## Problem requirements
Among the entries below, find the line with "r2SCAN predicts that the HgCdSTe", then quote it and each following line up to and including the line with "r2SCAN predicts that the Y2ScInN4", and nothing else.

## Saved data entries

Calculated properties

LAK predicts that an ultrathin sheet of molybdenum ditelluride has an electron affinity of 3.48 eV.
Experiment gives InSb (F-43m) an electron affinity of 4.59 eV. WC predicts that the wurtzite indium antimonide (10-10) surface (11.9 Å thick layer) has an electron affinity of 3.82 eV.
In the lab, the (100) surface of Ga2O3 (C2/m) shows an electron affinity of 4 eV (single crystal, (100) face, photoemission spectroscopy). PBE0@PBE gives the beta-gallium(III) oxide (100) surface (C2/m) (12.1 Å thick layer) an electron affinity of 4.38 eV.
r2SCAN predicts that the HgCdSTe (11-20) surface (R3m) (4.4 Å thick layer) has an electron affinity of 3.62 eV.
PBE predicts that the platinum(II) sulfide (101) surface (P42/mmc) (9.0 Å thick layer) has an electron affinity of 5.06 eV.
r2SCAN predicts that the Y2ScInN4 (100) surface (I-4m2) (7.2 Å thick layer) has an electron affinity of 2.24 eV.
HSE06 predicts that a (11-20)-oriented film of ScAlN2 (t_film ≈ 9 Å, surface ∥ parent {110}_cubic) has an electron affinity of 2.24 eV.
In the lab, MgO (Fm-3m) shows an electron affinity of 1.2 eV. r2SCAN predicts that a (001)-oriented surface of periclase (magnesium oxide) (8.5 Å thick layer) has an electron affinity of 1.33 eV.
PBE predicts that the (010) surface of CuGaAsCl (Cc) (7.9 Å film) has an electron affinity of 3.74 eV.
PBEsol gives a sheet of HfSnS4 (C2/m) (2 layers) an electron affinity of 6.29 eV.
When SiO2 (amorphous) is measured, the electron affinity is 0.9 eV (300 K, approximate). PBE predicts that the α-quartz silica (0001) surface (P3121) (10.9 Å thick layer) has an electron affinity of 4.15 eV.
LDA predicts that the Ga2PSb (11-20) surface (R3m) (4.0 Å thick layer) has an electron affinity of 3.95 eV.
LDA predicts that an ultrathin sheet of cadmium chloride (R-3m) (N = 2 layers) has an electron affinity of 4.60 eV.
rev-vdW-DF2 predicts that the CaTlScN2 (11-20) surface (R3m) (3.4 Å thick layer) has an electron affinity of 2.40 eV.
In experiments on SnO2 (rutile, P42/mnm), the electron affinity is 4.5 eV (approximate, from conduction band minimum versus vacuum). HSE06@PBE gives the (100) surface of SnO2 (I4/m) (16.2 Å film) an electron affinity of 6.39 eV.
r2SCAN gives the (11-20) surface of ZnSnBi2 (R3m) (4.6 Å film) an electron affinity of 4.10 eV.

## Solution
r2SCAN predicts that the HgCdSTe (11-20) surface (R3m) (4.4 Å thick layer) has an electron affinity of 3.62 eV.
PBE predicts that the platinum(II) sulfide (101) surface (P42/mmc) (9.0 Å thick layer) has an electron affinity of 5.06 eV.
r2SCAN predicts that the Y2ScInN4 (100) surface (I-4m2) (7.2 Å thick layer) has an electron affinity of 2.24 eV.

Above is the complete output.